Keating is spot on, except he does not go far enough. The first element of "overhauling" the current Superannuation system is for compulsory contributions by employees. The billions of dollars held in "lost" Superannuation accounts demonstrates that the majority of people do not really see it as their money as they have put no evident skin in the game. Having the contributions made solely by employers gives this impression. Certainly a case can be put 100% that salaries and wages have been and are "adjusted" to allow for the cost of the contributions which could then lead to an impression that the employee is paying. The important issue is the impression & they do not really see this.
The second element is increasing the employer component. I would leave it to someone with superior knowledge like a Paul Keating to accurately (??) determine what is needed. The third element is that there are hundreds of thousands of self employed (sole traders and/or those operating under a partnership) who are not compelled to contribute for their future.

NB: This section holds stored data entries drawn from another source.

[r2SCAN+rVV10] NaNbO2 [P6_3/mmc]: shear modulus = 116 GPa, Young's modulus = 282 GPa
[r2SCAN meta-GGA] NaTbO2 [C2] (remark: 4f moments left out): net magnetic moment = 0.00 μB per atom
[r2SCAN meta-GGA] cuprite-type silver(I) oxide: volume = 17.9 Å³ per atom [observed: volume = 17.98 Å³/atom (diffraction)]
[r2SCAN meta-GGA] Na2Ca2(CO3)3 [Amm2]: density = 2.64 g/cm³, energy above competing phases = -16 meV/atom, cohesive energy = 5.66 eV/atom [observed: density = 2.621 g/cm³ (shortite)]
[r2SCAN meta-GGA] Li2Zn3 [P4132]: net magnetic moment = 0.00 μB per atom
[r2SCAN meta-GGA] RbLi2F3 [Pnma]: electronic permittivity by r2SCAN = 1.95
[r2SCAN+rVV10] caesium lithium tungstate (CsLiWO4) [I-4]: formation energy = -2.43 eV per atom
[r2SCAN+rVV10] Tb2MgS4 [C2/m]: volume = 23.3 Å³ per atom
[r2SCAN+D4] C2SF6 [P21/m]: net magnetic moment = 0.00 μB per atom
[r2SCAN+U] Mn2FeMoO6 [P1]: largest atomic moment = 4.09 μB, magnetisation = 0.42 T, lead of parallel spins over the best other order = -64 meV per magnetic atom [observed: Mn2FeMoO6 (R3): ordered moment = 3.8 μB (for Mn, 10 K, powder neutron diffraction)]
[r2SCAN+D4] BiIrBr [P-3m1]: net magnetic moment = 0.00 μB per atom
[DFT (PBE)] Cs2Ga2Se5 [C2/c]: density = 4.09 g/cm³, energy above competing phases = -5 meV/atom, cohesive energy = 3.09 eV/atom
[HSE06 hybrid DFT] K3NaNi2As4 [Pmmn]: calculated least direct gap = 1.38 eV
[r2SCAN+U] V4O7 [P21/c] (remark: the magnetic order is undecided): largest atomic moment = 1.50 μB, magnetisation = 0.00 T, size of the spin polarisation at Fermi level = 0.0 %, lead of parallel spins over the best other order = -1 meV per magnetic atom
[r2SCAN meta-GGA] NaNbO3 [I-42d]: density = 3.84 g/cm³, cohesive energy = 5.83 eV/atom [observed: NaNbO3 (orthorhombic, Pbcm): density = 4.55 g/cm³]
[DFT (PBE)] SrLaScO4 [Aem2], spin polarisation off: density = 5.31 g/cm³, cohesive energy = 6.48 eV/atom
[r2SCAN+rVV10] Sr2CuFeO4 [P4/mmm]: formation energy = -2.21 eV per atom
[r2SCAN+rVV10] RbK3Ni2C4 [P-3m1]: formation energy = 0.09 eV per atom
[r2SCAN meta-GGA] CeGdPt [Pnma]: volume = 26.5 Å³ per atom
[HSE06 hybrid DFT] Li2SrGeTe4 [I-42m]: calculated band gap = 0.74 eV
[HSE06+D3] AgBiSeBr2 [Cmc21]: formation energy = -0.53 eV per atom
[r2SCAN meta-GGA] GdNi2P2 [I4/mmm]: bulk modulus = 152 GPa
[HSE06 hybrid DFT] CsKCd2F6 [P4/mmm]: net magnetic moment = 0.00 μB per atom
[r2SCAN+rVV10] TlReOCl5 [Cc]: formation energy = -1.12 eV per atom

Calculated properties

- Pb3CdSe4 in I4/mmm: GGA-PBEsol lowest Γ-point phonon frequency excluding acoustic modes (imaginary reported as negative) -26.64 cm⁻¹, reflectivity R(λ = 589 nm) 56.68 %, RI at 589 nm 5.177, RI at 193 nm 1.166, extinction coefficient at 193 nm 1.577
- KScSSe in R3m, no. 160: r²SCAN lowest Γ-point phonon frequency excluding acoustic modes (imaginary reported as negative) 112.9 cm⁻¹
- Co7Pb in I4/mmm, no. 139: MACE-MPA-0 (machine-learned potential) lowest Γ-point phonon frequency excluding acoustic modes (imaginary reported as negative) 39.81 cm⁻¹
- AlNb2Mo in Fm-3m, no. 225: DFT-LDA lowest Γ-point phonon frequency excluding acoustic modes (imaginary reported as negative) 136.9 cm⁻¹
- Ti3Mo4 in I4/mmm, no. 139: PET-MAD-S 1.6 (machine-learned potential) lowest Γ-point phonon frequency excluding acoustic modes (imaginary reported as negative) 68.16 cm⁻¹
- Ta4CoCu3Al4 in Amm2, no. 38: EAM (force field) lowest Γ-point phonon frequency excluding acoustic modes (imaginary reported as negative) -60.09 cm⁻¹
- TaNbNi in Fmmm: SevenNet-l3i5 (machine-learned potential) lowest Γ-point phonon frequency excluding acoustic modes (imaginary reported as negative) 89.54 cm⁻¹
- KTlO in C2/m, no. 12, -3.6% uniaxial strain parallel to [010]: GGA-PBEsol lowest Γ-point phonon frequency excluding acoustic modes (imaginary reported as negative) 51.12 cm⁻¹, average high-frequency dielectric constant 5.250, direction-averaged n(0) 2.291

{"compound": "RhAl", "space_group": "Pm-3m", "system": "F migration by the interstitial mechanism", "method": "PBEsol + harmonic transition-state theory on rescaled r2SCAN geometries and vibrations", "remark": "not checked against measurements; most of the impurity would be trapped at vacancies, so a measured diffusivity would be lower", "log10 of the diffusion coefficient in m²/s at 100 °C": -12.3, "log10 of the diffusion coefficient in m²/s at 400 °C": -9.7, "log10 of the diffusion coefficient in m²/s at 800 °C": -8.5, "activation energy for diffusion from the Arrhenius slope at 400 °C [eV]": 0.43, "common logarithm of the diffusion frequency factor D₀ in m²/s at 400 °C": -6.5}
{"compound": "trimolybdenum silicide (Mo3Si)", "space_group": "Pm-3n", "system": "F diffusing interstitially", "method": "PBEsol + harmonic transition-state theory on rescaled r2SCAN geometries and vibrations", "remark": "not checked against measurements; most of the impurity would be trapped at vacancies, so a measured diffusivity would be lower", "log10 of the diffusion coefficient in m²/s at 100 °C": -10.2, "log10 of the diffusion coefficient in m²/s at 400 °C": -8.8, "log10 of the diffusion coefficient in m²/s at 800 °C": -8.2, "activation energy for diffusion from the Arrhenius slope at 400 °C [eV]": 0.23, "common logarithm of the diffusion frequency factor D₀ in m²/s at 400 °C": -7.1}
{"compound": "cobalt metal (Co)", "space_group": "Fm-3m", "system": "N diffusing interstitially, ferromagnetic", "method": "r2SCAN + harmonic transition-state theory on rescaled RPBE geometries and vibrations", "remark": "the same calculation in RPBE missed its lab check on diffusivities; this functional tends to overestimate metals' moments", "log10 of the diffusion coefficient in m²/s at 100 °C": -27.5, "log10 of the diffusion coefficient in m²/s at 400 °C": -18.0, "log10 of the diffusion coefficient in m²/s at 800 °C": -13.6, "activation energy for diffusion from the Arrhenius slope at 400 °C [eV]": 1.57, "common logarithm of the diffusion frequency factor D₀ in m²/s at 400 °C": -6.2}
{"compound": "TiSi", "space_group": "Pnma", "system": "H migration by the interstitial mechanism, no tunneling, in the fastest direction, along [010]", "method": "r2SCAN+rVV10 + harmonic transition-state theory on rescaled r2SCAN geometries and vibrations", "remark": "not checked against measurements", "log10 of the diffusion coefficient in m²/s at 100 °C": -15.4, "log10 of the diffusion coefficient in m²/s at 400 °C": -11.2, "log10 of the diffusion coefficient in m²/s at 800 °C": -9.2, "activation energy for diffusion from the Arrhenius slope at 400 °C [eV]": 0.70, "common logarithm of the diffusion frequency factor D₀ in m²/s at 400 °C": -5.9}
{"compound": "titanium disilicide (TiSi2)", "space_group": "Cmcm", "system": "O diffusing interstitially, in the slowest direction, along [010]", "method": "PBEsol + harmonic transition-state theory on rescaled r2SCAN geometries and vibrations", "remark": "not checked against measurements; most of the impurity would be trapped at vacancies, so a measured diffusivity would be lower; reaching this path from the most stable site may cost more", "log10 of the diffusion coefficient in m²/s at 100 °C": -19.7, "log10 of the diffusion coefficient in m²/s at 400 °C": -13.5, "log10 of the diffusion coefficient in m²/s at 800 °C": -10.7, "activation energy for diffusion from the Arrhenius slope at 400 °C [eV]": 1.02, "common logarithm of the diffusion frequency factor D₀ in m²/s at 400 °C": -5.9}
{"compound": "titanium (Ti)", "space_group": "P6_3/mmc", "system": "F diffusing interstitially, in the slowest direction, nearly isotropic", "method": "r2SCAN + harmonic transition-state theory", "remark": "not checked against measurements", "log10 of the diffusion coefficient in m²/s at 100 °C": -26.7, "log10 of the diffusion coefficient in m²/s at 400 °C": -17.6, "log10 of the diffusion coefficient in m²/s at 800 °C": -13.3, "activation energy for diffusion from the Arrhenius slope at 400 °C [eV]": 1.53, "common logarithm of the diffusion frequency factor D₀ in m²/s at 400 °C": -6.1}
{"compound": "aluminium (Al)", "space_group": "Fm-3m", "system": "N diffusing interstitially", "method": "PBEsol + harmonic transition-state theory on rescaled r2SCAN geometries and vibrations", "remark": "the same calculation in r2SCAN missed its lab check on diffusivities", "log10 of the diffusion coefficient in m²/s at 100 °C": -18.2, "log10 of the diffusion coefficient in m²/s at 400 °C": -12.7, "log10 of the diffusion coefficient in m²/s at 800 °C": -10.2, "activation energy for diffusion from the Arrhenius slope at 400 °C [eV]": 0.92, "common logarithm of the diffusion frequency factor D₀ in m²/s at 400 °C": -5.8}
{"compound": "niobium subnitride (Nb2N)", "space_group": "P-31m", "system": "H diffusing interstitially, no tunneling, in the slowest direction, along [001]", "method": "RPBE + harmonic transition-state theory on rescaled r2SCAN geometries and vibrations", "remark": "not checked against measurements; reaching this path from the most stable site may cost more", "log10 of the diffusion coefficient in m²/s at 100 °C": -19.3, "log10 of the diffusion coefficient in m²/s at 400 °C": -13.3, "log10 of the diffusion coefficient in m²/s at 800 °C": -10.6, "activation energy for diffusion from the Arrhenius slope at 400 °C [eV]": 0.99, "common logarithm of the diffusion frequency factor D₀ in m²/s at 400 °C": -5.9}
{"compound": "titanium monoaluminide (TiAl)", "space_group": "P4/mmm", "system": "P diffusing interstitially, in the fastest direction, along [001]", "method": "RPBE + harmonic transition-state theory on rescaled r2SCAN geometries and vibrations", "remark": "not checked against measurements; run without spin, though r2SCAN would give the crystal moments; most of the impurity would be trapped at vacancies, so a measured diffusivity would be lower", "log10 of the diffusion coefficient in m²/s at 100 °C": -26.7, "log10 of the diffusion coefficient in m²/s at 400 °C": -17.2, "log10 of the diffusion coefficient in m²/s at 800 °C": -12.7, "activation energy for diffusion from the Arrhenius slope at 400 °C [eV]": 1.59, "common logarithm of the diffusion frequency factor D₀ in m²/s at 400 °C": -5.3}
{"compound": "an extra H atom in amorphous Ta4N5", "system": "mean over cells, no tunneling", "method": "PBEsol + harmonic transition-state theory on rescaled r2SCAN geometries and vibrations", "remark": "not checked against measurements; for H in metallic glasses such barriers are mostly above the measured ones; a learned potential made the glass; may be off by several orders of magnitude", "log₁₀ D (D in m²/s) at 25 °C": -34.4, "log₁₀ D (D in m²/s) at 100 °C": -28.8, "log₁₀ D (D in m²/s) at 400 °C": -18.7}
{"compound": "Ru2Al3", "space_group": "I4/mmm", "system": "N migration by the interstitial mechanism, in the fastest direction, within the (001) plane", "method": "r2SCAN+rVV10 + harmonic transition-state theory on rescaled r2SCAN geometries and vibrations", "remark": "not checked against measurements; reaching this path from the most stable site may cost more", "log10 of the diffusion coefficient in m²/s at 100 °C": -25.3, "log10 of the diffusion coefficient in m²/s at 400 °C": -16.8, "log10 of the diffusion coefficient in m²/s at 800 °C": -12.8, "activation energy for diffusion from the Arrhenius slope at 400 °C [eV]": 1.41, "common logarithm of the diffusion frequency factor D₀ in m²/s at 400 °C": -6.2}
{"compound": "nickel monosilicide (NiSi)", "space_group": "Pnma", "system": "N diffusing interstitially, in the fastest direction, along [100]", "method": "r2SCAN + harmonic transition-state theory", "remark": "not checked against measurements; one hop wasn't confirmed by a DFT saddle, so a barrier may be higher; reaching this path from the most stable site may cost more", "log10 of the diffusion coefficient in m²/s at 100 °C": -18.5, "log10 of the diffusion coefficient in m²/s at 400 °C": -13.2, "log10 of the diffusion coefficient in m²/s at 800 °C": -10.8, "activation energy for diffusion from the Arrhenius slope at 400 °C [eV]": 0.87, "common logarithm of the diffusion frequency factor D₀ in m²/s at 400 °C": -6.8}
{"compound": "columbium (Nb)", "space_group": "Im-3m", "system": "H diffusing interstitially, no tunneling", "method": "RPBE + harmonic transition-state theory on rescaled r2SCAN geometries and vibrations", "remark": "the same calculation in r2SCAN missed its lab check on activation energies; rough, as the barrier is comparable to kT", "log10 of the diffusion coefficient in m²/s at 100 °C": -8.6, "log10 of the diffusion coefficient in m²/s at 400 °C": -7.7, "log10 of the diffusion coefficient in m²/s at 800 °C": -7.3, "activation energy for diffusion from the Arrhenius slope at 400 °C [eV]": 0.14, "common logarithm of the diffusion frequency factor D₀ in m²/s at 400 °C": -6.7}
{"compound": "tantalum heminitride (Ta2N)", "space_group": "P-31m", "system": "H diffusing interstitially, no tunneling, in the fastest direction, within the (001) plane", "method": "RPBE + harmonic transition-state theory on rescaled r2SCAN geometries and vibrations", "remark": "not checked against measurements; reaching this path from the most stable site may cost more", "log10 of the diffusion coefficient in m²/s at 100 °C": -13.3, "log10 of the diffusion coefficient in m²/s at 400 °C": -10.2, "log10 of the diffusion coefficient in m²/s at 800 °C": -8.9, "activation energy for diffusion from the Arrhenius slope at 400 °C [eV]": 0.49, "common logarithm of the diffusion frequency factor D₀ in m²/s at 400 °C": -6.6}
{"compound": "tungsten hemicarbide (W2C)", "space_group": "P-31m", "system": "H diffusing interstitially, no tunneling, in the slowest direction, along [001]", "method": "r2SCAN + harmonic transition-state theory", "remark": "not checked against measurements; most of the impurity would be trapped at vacancies, so a measured diffusivity would be lower; reaching this path from the most stable site may cost more", "log10 of the diffusion coefficient in m²/s at 100 °C": -20.4, "log10 of the diffusion coefficient in m²/s at 400 °C": -14.2, "log10 of the diffusion coefficient in m²/s at 800 °C": -11.4, "activation energy for diffusion from the Arrhenius slope at 400 °C [eV]": 1.01, "common logarithm of the diffusion frequency factor D₀ in m²/s at 400 °C": -6.6}
{"compound": "tantalum diboride (TaB2)", "space_group": "P6/mmm", "system": "H diffusing interstitially, no tunneling, in the fastest direction, within the (001) plane", "method": "r2SCAN+rVV10 + harmonic transition-state theory on rescaled r2SCAN geometries and vibrations", "remark": "not checked against measurements; the real crystal is probably full of vacancies, unlike this ideal one; most of the impurity would be trapped at vacancies, so a measured diffusivity would be lower", "log10 of the diffusion coefficient in m²/s at 100 °C": -12.4, "log10 of the diffusion coefficient in m²/s at 400 °C": -9.8, "log10 of the diffusion coefficient in m²/s at 800 °C": -8.6, "activation energy for diffusion from the Arrhenius slope at 400 °C [eV]": 0.44, "common logarithm of the diffusion frequency factor D₀ in m²/s at 400 °C": -6.5}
DFT results

Compound & Symmetry & System & Functional & Remark & Result \\
\hline
zinc blende GaN with Mg on 25% of the cation sites and Zr on 25% of the cation sites & - & stress-free, one quasi-random Ga24Mg12Zr12N48 cell & HSE06 on r²SCAN+rVV10 geometries & not checked against measurements & valence band top measured from that of the wurtzite phase, using anion alignment -0.10 eV; CBM relative to wurtzite CBM (aligned at the anions) -0.42 eV \\
the reaction TiBr3* → TiBr2* + Br* on Si-terminated C49-TiSi2(021) (axes a < c < b) & - & - & optB88-vdW//rev-vdW-DF2 & this method puts whole depositions too far uphill; the surface itself rearranges & reaction energy for separately adsorbed reactants and products -0.06 eV \\
rock salt Al0.75Sc0.25N with Lu on 8.33% of the cation sites & - & stress-free, one quasi-random Al32Sc12Lu4N48 cell & HSE06 on r²SCAN+rVV10 geometries & this method missed its lab check & computed bandgap energy (counting any defect levels) 2.36 eV \\
AlMe3 adsorbed on dried amorphous SiO2, with strained, exposed Si and 1.4 free OH per nm² & - & molecular adsorbate, areal density 0.69 nm⁻² & RPA@PBEsol//r²SCAN+rVV10 & not checked against measurements; partly dissociated, with a bond stretched by over 18%; one small patch, and a learned potential made the glass; counts from the monomer, though the vapour can be largely dimers; the surface is metastable, as it has a lower form; at best metastable, as a reacted form is lower in r2SCAN+rVV10 & E_ad (negative values indicate attraction to the surface) -1.28 eV \\
Si0.5Ge0.5(001)-(2×1) at the Si in-plane lattice parameter (ε = −2.0%), otherwise clean & - & reaction H* + H* → H2(g) (recombinative desorption) at neighbouring atoms of two dimers in one row (Ge-H and Ge-H), 2.36 nm² supercell & transition-state theory on r²SCAN+rVV10 & this method missed its lab check on barriers; a state with two lone dangling bonds may have a lower, spin-polarized form; one random arrangement of the alloy & log10 of the rate constant in s⁻¹ at 400 °C 3.3; log10 of the rate constant in s⁻¹ at 600 °C 5.6; log10 of the rate constant in s⁻¹ at 800 °C 7.0; log10 of the rate constant in s⁻¹ at 1000 °C 8.0 \\
Zr(MeCp)2Me(OMe) adsorbed on hydroxylated α-Al2O3(0001), with 15.3 bridging OH per nm² & - & molecular adsorbate, areal density 0.73 nm⁻² & r²SCAN+rVV10 & - & surface preparation energy (distortion to the adsorption geometry) 0.03 eV; E_def(adsorbate) 0.12 eV; ΔE_int of the deformed adsorbate and slab -1.14 eV; E_ads,nl (nonlocal dispersion part of the adsorption energy) -0.67 eV \\
(-111)-oriented monoclinic HfO2 after surface hydroxylation (2.3 × 10¹⁴ terminal and 2.3 × 10¹⁴ bridging OH groups/cm²) & - & C atom (bonded to 3 H and Hf) of intact adsorbed Hf(MeCp)2Me(OMe), at a coverage of 0.76/nm² & r²SCAN on r²SCAN+rVV10 geometries & - & Q_Bader of C (ground state) -0.35 e; Bader charge of C with the core hole (hole charge included) -1.19 e; gain in QTAIM electron population of the adsorbate due to the core hole (exaggerates the charge transfer) 0.10 \\
bare AlN(10-10) & - & N atom (in C2H6N; bonded to 2 C, and to Al of the surface) of the adsorbed product of the step Hf(NMe2)4 → Hf(NMe2)3* + NMe2*, coverage 1.08 per nm² & PBEsol ΔSCF on r²SCAN+rVV10 geometries & not checked against measurements; the product may have lower forms & N 1s XPS chemical shift vs. N bonded to 2 C and one Hf in gaseous tetrakis(dimethylamido)hafnium -0.22 eV \\
CoSi2 & Fm-3m, cubic & substrate-free layer, 0.71 nm thick, parallel to the (100) plane, 5 atomic layers, Si-terminated on both sides, ordered Cl adlayer of 7.1 atoms/nm² on the top surface, T = 300 K, transport along [001] & RPBE on rescaled r²SCAN geometries & not checked against measurements & conductance per unit width in the ballistic limit 7.08 G₀/nm; Sharvin conductance per unit cross section G_Sh/A 0.765 ×10¹⁵ S/m²; specific ballistic conductance (G/A) divided by its bulk value 0.971; σ/σ_bulk (same constant τ) 0.718; ballistic conductance normalized to the clean-film value in the same crystallographic direction 1.03 \\
gaseous Zn(C2H5)(hfac) & - & 10 Pa in 100 Pa of N2, hfac: hexafluoroacetylacetonate & unimolecular rate theory on CCSD(T)//PBE0-D3(BJ) & the same calculation in ωB97M-V missed its lab check on main-group rates & log10 of the total first-order rate constant for one-step unimolecular decomposition, in s⁻¹, at 100 °C -15.2; log10 of the total first-order rate constant for one-step unimolecular decomposition, in s⁻¹, at 200 °C -9.3; log10 of the total first-order rate constant for one-step unimolecular decomposition, in s⁻¹, at 300 °C -5.5; log10 of the total first-order rate constant for one-step unimolecular decomposition, in s⁻¹, at 400 °C -2.6; temperature for a total one-step unimolecular decomposition rate of 0.01 s⁻¹ 425 °C \\
gas-phase dissociative electron attachment e⁻ + CH3CF=CH2 → CH2=CF + CH3⁻ & - & parent molecule: 2-fluoropropene & PBE0-D3(BJ)//ωB97X-D3(BJ) & not checked against measurements & thermochemical onset at 0 K 4.52 eV \\
Ge & Fd-3m, cubic & (100) biaxial tension, equal in-plane strains, zero out-of-plane normal stress & r²SCAN & - & length of the most stretched Ge–Ge bond at 19% biaxial strain 2.637 Å; length of the most stretched Ge–Ge bond at 20% biaxial strain 2.638 Å \\
wurtzite GaN co-doped with Ca (8.33% of cation sites) and Hf (8.33% of cation sites) & - & (0001) film, -2% biaxial strain, one Ga40Ca4Hf4N48 SQS, single-domain & LDA & the same calculation in r2SCAN+rVV10 missed its lab check & effective piezoelectric coefficient d33,f of a clamped film along the film normal 2.28 pm/V \\
CH3C(C)C(CH)(CH3)O(ads) on Ru(0001) & - & - & RPBE//rev-vdW-DF2 & the same calculation in rev-vdW-DF2 missed its lab check & formation energy E_f with respect to gaseous CH4, H2O and H2 7.46 eV \\
Ga-Zn-O in the amorphous phase (Ga:Zn at. ratio 5:1) & - & Ga atom (bonded to 5 O at 1.87 to 1.99 Å), quenched sample no. 2, free of defects & LAK on r²SCAN geometries & such values missed their lab check; a learned potential made the glass & nuclear quadrupole coupling constant C_Q of ⁷¹Ga -14.0 MHz \\
substrate-free Hf0.5Zr0.5O2 film 6 cation layers thick, cut parallel to the (-111) plane of the monoclinic P21/c crystal & - & Hf and Zr in alternate planes, bare, doped with 1 Ge for Hf per 44 Å² cell, dopants in the middle layers & r²SCAN+rVV10 & not checked against measurements; the k-mesh can miss a band edge & ionization energy averaged over both surfaces 6.83 eV; electron affinity averaged over both surfaces 3.15 eV; computed bandgap energy (counting any surface states) 3.69 eV \\
orthorhombic Pca2₁ Hf0.5Zr0.5O2 & - & biaxially strained (0%) (001) film, one Hf16Zr16O64 special quasi-random supercell, monodomain state, direction 1 the long axis and direction 3 the polar axis, with P measured from fluorite & GGA-PBEsol & not checked against measurements & piezoelectric stress constant e33 -1.44 C/m2; piezoelectric stress constant e31 -1.54 C/m2; piezoelectric stress constant e32 -1.58 C/m2; piezoelectric stress constant e15 -0.24 C/m2; piezoelectric stress constant e24 0.73 C/m2 \\
Ga-doped wurtzite Al0.83Sc0.17N with Ga on 8.33% of cation sites & - & zero pressure, one Al36Sc8Ga4N48 SQS & r²SCAN+rVV10 & - & lattice constant a 3.184 Å; cell parameter c 5.023 Å \\
an isolated pair of neutral He and Al atoms & - & lowest electronic state found, the interaction energy over the bare nuclei's repulsion & scalar-relativistic r²SCAN & not checked against measurements & screening function at r = 1.2 Å 0.0144; screening function at r = 1.3 Å 0.0108; screening function at r = 1.4 Å 0.00841; screening function at r = 1.5 Å 0.00669; screening function at r = 1.6 Å 0.00543; screening function at r = 1.8 Å 0.00370 \\
Si nitride Si-N bond cleavage by F⁻ (Si(NHSiH3)3-NH2 cluster, water as solvent) & - & 3 added explicit waters, c(etchant) = 1 mol/L, along the associative path & PBE0-D3(BJ)/SMD//B3LYP-D4 & this method missed its lab check; in ωB97M-V/SMD it lies below a neighboring minimum, so is no barrier from that side & ΔG of TS2 vs. separated reactants (H transfer, 25 °C) 39.1 kJ/mol \\
In in place of one Rh atom 2.2 Å below the Rh(111) surface & - & - & BEEF-vdW on rescaled rev-vdW-DF2 geometries & the same calculation in rev-vdW-DF2 missed its lab check on pure metals & formation energy of substitutional In at the Rh site relative to InH3(g) − 3/2 H2(g) and Rh(s) -2.40 eV; solute segregation energy (zero at the corresponding site 4.3 Å deep, negative where this site is more stable) -0.23 eV \\
dissociative ionization of gaseous MoHF into MoH + F⁺ + 2 e⁻ by electron impact & - & - & r²SCAN-D4//ωB97X-D3(BJ) & not checked against measurements & thermochemical onset at 0 K 22.58 eV \\
gas-phase dissociative electron attachment e⁻ + GeCl3(OPh) → GeCl2(OPh) + Cl⁻ & - & - & r²SCAN-D4//ωB97X-D3(BJ) & not checked against measurements & thermochemical onset at 0 K 0.17 eV \\
pristine wurtzite ZnO(10-10) & - & surface Zn atom (bonded to 3 O, and to N of the adsorbate; 0.2 Å above the adsorbate-free surface's top heavy atom) beside the adsorbed product of the step Hf(NMe2)3* → Hf(NMe2)2* + NMe2* (earlier: Hf(NMe2)4 dissociates at its bond to NMe2), at a coverage of 0.75/nm² & HSE06 ΔSCF on r²SCAN+rVV10 geometries & its lab check passed, but had no case like this; the product may have lower forms & Zn 2p3/2 chemical shift referenced to the substrate's own Zn 2p3/2 line 0.88 eV \\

They should have to pay a prescribed higher rate of tax with the increase going towards Superannuation. Little Johnnie was indeed kind with the halving of the Assets Test, but one must also consider that Politicians on taxpayer funded Superannuation (and others) became substantial beneficiaries of the removal of taxation on pensions or moneys extracted from Superannation after age 60. A fourth element should be increasing the age that one can access Superannuation monies. Those who perform heavy duty manual work need to be considered carefully in whatever changes take place as they generally have shorter working capabilities.